St Augustine's Girls' School magazine was published annually from 1925 to at least 1930. Each issue provided a review of the previous year in school by the headmistress, the names of head girls and teaching staff, lists of sporting achievements, debating topics, school outings and examples of the girls' creative writing.
The first issue, published in 1925, had a foreword by the Norfolk writer Lilias Rider Haggard, daughter of the novelist Sir Henry Rider Haggard, author of King Solomon's Mines. She wrote:
I have been asked to write a foreword to your first Magazine. I wish every success to it and its Mother, St. Augustine's School.

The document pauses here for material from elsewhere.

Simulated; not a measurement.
{"formula": "PtO2", "space_group": "Pnnm", "property": "self-trapping of a carrier as a small polaron", "of": {"carrier": "electron"}, "method": {"name": "r²SCAN supercell at one k-point, searched from several distortions in PBEsol, with the carrier's self-interaction avoided by taking its energy from an orbital of the distorted, neutral cell and its forces from a run with a twentieth of it", "program": "VASP 6.6.1, with our DFT code for the permittivities", "known_error": "In 34 cases in oxides and halides, of which only three were free holes, it agreed with measurement on whether a carrier traps itself."}, "notes": ["A starting distortion around a single atom was calculated for Pt, and for no other element.", "The values leave out spin–orbit coupling.", "The remaining notes are on the crystal's structure and ground state.", "The measured crystal that matches it was made under high pressure, and may be only metastable at normal pressure."], "caution": "The crystal's structure or ground state is in some doubt; see the notes after the results.", "structure": {"cell": {"a": 4.53, "b": 4.51, "c": 3.147}, "sites": [["Pt", "2a", 0, 0, 0], ["O", "4g", 0.2621, 0.3578, 0]], "relaxed_in": "r²SCAN", "starting_structure": "a measured one from the Crystallography Open Database"}, "values": {"trapping_energy_eV": 0.0}, "ground_state": {"method": "r²SCAN", "program": "our DFT code", "energy_above_hull_meV_per_atom": 0, "magnetic_order": "none"}, "notes_on_the_results": {"notes": ["The supercell has 78 atoms, and its images lie 9.6 Å apart. In that cell, at one mean-value k-point, away from Γ, VASP relaxed two starting distortions with PBEsol, in which none bound the electron, and then the likeliest of them with r²SCAN. In r²SCAN, at that k-point, the undistorted cell's lowest empty orbital is 70% on Pt and 30% on O, counting only what lies within spheres about the atoms, which would miss much of it if it is s-like.", "No self-trapped electron was found. From the likeliest starting structure it spread too far to count as localised in both functionals, even when the forces that it exerts on the atoms were artificially increased. So the trapping energy is given as 0. A large polaron, wider than the cell, isn't ruled out.", "The remaining notes are on the crystal's structure and ground state.", "In our tests on compounds of Rh, Ir, Pd, Pt or Au with oxygen or a halogen, so narrow a gap in r²SCAN was typically 45 to 65% narrower than HSE06's, which may itself be too wide."]}, "run_times": {"this_property": ["Our DFT code, r²SCAN single point (6 atoms, 175 k-points): 6 s on 4 vCPUs (AMD EPYC).", "Our DFT code, r²SCAN DFPT Γ-point phonons, permittivity and Born charges with their ground state (6 atoms, 350 k-points, further k-points of its own for the field's response): 16 s on 16 vCPUs (AMD EPYC).", "pydefect, finite-size charge corrections: 3 s on 4 vCPUs (AMD EPYC)."]}}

I hope this number may be the first of many and that the Magazine may prove a true bond of interest between pupils and mistresses - a record of work and play, events happy and sad, and the thoughts and aspirations of many of you; that is the real vocation of a school magazine. I was impressed by your motto - "All my Ideals are fashioning me." An Ideal is not a thing you can see or touch - nor buy with money - yet it is a precious possession, a great aim in your life, which leads you alwys onwards - to better and higher things. All the women in the world's history who have done noble things, have had great Ideals, and have achieved the work of their lives through them. Joan of Arc who strove to rid her beloved France of her enemies and set her high above war, suffereing, and poverty, Florence Nightingale who worked under terrible conditions nursing the wounded soldiers, and the heroines of your own particular county, Elizabeth Fry and Nurse Cavell. Ideals never fail you. Success. Possessions, Riches, all looking so wonderful, may, as you grow older, turn to dust in your hands. The girl who strives unswervingly to live up to an Ideal, will always have that inner happiness which comes from the knowledge she has always done her best, than which no one can do more.
L. RIDER HAGGARD.
Ditchingham, March 27th, 1925.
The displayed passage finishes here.